Of course, as our readers are too busy being productive to read through the whole article themselves, lest their weak willed psyches be sucked mercilessly into the squalid depths of the world wide web while on company time, we have generously high-levelled the article for you. Going forward, we hope you can leverage this insight into appeasing your own corporate overlords (providing, of course, that this aligns with your relevant core competencies).
The narrative of the piece follows Bob on a metaphorical journey from the halcyon days of the 1980s, when partners had first dibs on the secretaries and when you accepted unquestionably the intrinsic and unerring affinity between the company's profit levels and the moral good of the universe, to the strange new world of search engines and diversity panels. ‘What’s corporate social responsibility?’ he asks, moments before his door is rammed down an unshaven Occupy protester on his way back from the unemployment office.
But his odyssey isn’t all smooth sailing, as Bob himself acknowledges:
'I didn’t realize how little I really knew about these young people in the workforce until PwC collaborated with researchers from the University of Southern California and London Business School in 2011–2012 on a study of Millennials and their levels of engagement*”.
* Engagement level, by the way, is the term used to replace ‘happiness’ in George Orwell’s novel ‘1984’.
Now Bob, modern Corporate Executive as he is, has actually blogged extensively on his two children. Presuming Bob wan't going around knocking up hood-rats in his pre-teens, this would mean his children would have been born somewhere between the early 80s and the early 90s, which places them squarely in the (admittedly arbitrary) millennial age grouping. Yet still he feels the best way to understand this latest generation of corporate drones is to hire a fleet of university researchers, presumably at great expense, to provide them with nuggets such as this:
‘[young people] expect their company to give them time to have a personal life.’

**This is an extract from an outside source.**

Simulation summary

monoclinic hafnium zirconium oxide (HfZrO4) [Pc, no. 7], substitutional aluminum on the hafnium site, ferroelectric orthorhombic phase with alternating (001) planes of Hf and Zr, q = 0, S = 1/2, near-C1 symmetry by DD-PBE0 on HSE06 geometries (remark: a lower, rearranged state exists) => net unpaired spin on all aluminum atoms combined -0.01 electrons, net unpaired spin on all hafnium atoms combined -0.01 electrons, net unpaired spin on all oxygen atoms combined 1.03 electrons, net unpaired spin on all zirconium atoms combined -0.01 electrons
amorphous Ta2O5 with 4.7 OH/nm², reaction O-H* + SiMe2(NMe2)2 → O-SiMe2(NMe2)* + HNMe2 (SiMe2(NMe2)2 = bis(dimethylamino)dimethylsilane), simulation cell cross-section 1.27 nm² by HSE06-D3(BJ)//r²SCAN+rVV10 (remark: not checked against measurements; one patch of a glass that a learned potential made; the slab has a lower form) => reaction energy before product desorption, relative to the separated reactants -2.11 eV, ΔE_r for non-interacting reactants going to non-interacting products -1.29 eV, reaction energy from the separated reactants to the separated products, with the surface annealed -1.75 eV, energy required to desorb the gaseous product 0.82 eV
amorphous indium gallium zinc oxide with an atomic ratio of In:Ga:Zn = 1:1:4, O atom (bonded to 1 In, 1 Ga and 1 Zn; 3.24 Å from the defect) at an O vacancy holding two H (charge +2; as one H on metal and a hydroxyl; the missing O was bonded to 2 Ga and 1 Zn; nearest metals Ga at 1.8 Å, Zn at 1.9 Å, Ga at 2.0 Å, Ga at 3.2 Å and Ga at 3.4 Å) by LAK on r²SCAN geometries (remark: such values missed their lab check; a learned potential made the glass) => ¹⁷O C_Q 5.05 MHz
a-InGaZnO4 (cooled at 3 K/ps) with interstitial H, 3-site mean, nearest metal neighbours of the hydroxyl O: 1 In, 1 Ga by DFT-HSE06 (remark: a learned potential made the glass; not checked against measurements) => lowest barrier for a single proton hop to another O in the +1 charge state 0.60 eV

This truly is groundbreaking stuff.
The study goes on to ‘quantify some very real generational differences’, and reveals that:
‘Millennials are ‘adept at leveraging technological advances to be more flexible’

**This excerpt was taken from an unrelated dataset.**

{"formula": "KMg2FeAlSi3O12", "sg": "P1, No. 1", "xc": "Boltzmann equation in r2SCAN", "relative coherence contribution to the lattice thermal conductivity at 300 K (BTE, r2SCAN) [%]": 9.87, "average relative linewidth ⟨Γ/ω⟩ at 300 K from the r2SCAN phonon Boltzmann equation [%]": 1.73}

formula	symmetry	functional	Be2CdZnTe4–Be2CdZnSe4 mixing energy (Cm endmembers as reference) [meV/atom]
Be2CdZnTe2Se2	No. 8	PBE+D3(BJ)	24.03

which is quite possibly the most fucking ridiculous assembly of words I have come across since my girlfriend asked why I couldn’t be more emotionally supportive of her 4 hour interpretive dance recital. Given that leverage is a direct synonym for ‘use’, that ‘technological advances’ means IT, and that being flexible, in any modern corporate environment, basically means ‘doing less work’, I think what he’s saying is that we need to stop using facebook in the office.
Ultimately, Bob (which, urban dictionary informs me, is also an acronym for ‘battery operated boyfriend’) emerges victorious from the byzantine world of employee feedback surveys & diversity quotas to reach a fittingly dramatic and spiritually enlightening denouement:
“PwC’s leaders saw that we had to respond to this research in a radical way. So we’ve turned our traditional human-capital approach on its head, developing a system of evidence-based HR practices that address the shifting needs of our workforce. A greater emphasis on nontraditional career models sometimes gives our clients pause, but we’ve learned the benefits of sticking to our people commitments.”
Cheers Bob, it's good to know that some firm action is being taken. We'd hate to think you're just using meaningless buzzwords to obscure the corporate world's ambivalence towards the human race.

I've noticed a lot of traffic on this site from the US of A. Since I don't know anyone in America, I can only assume this is Bob Moritz googling his only name. Bob, can you confirm - is this you?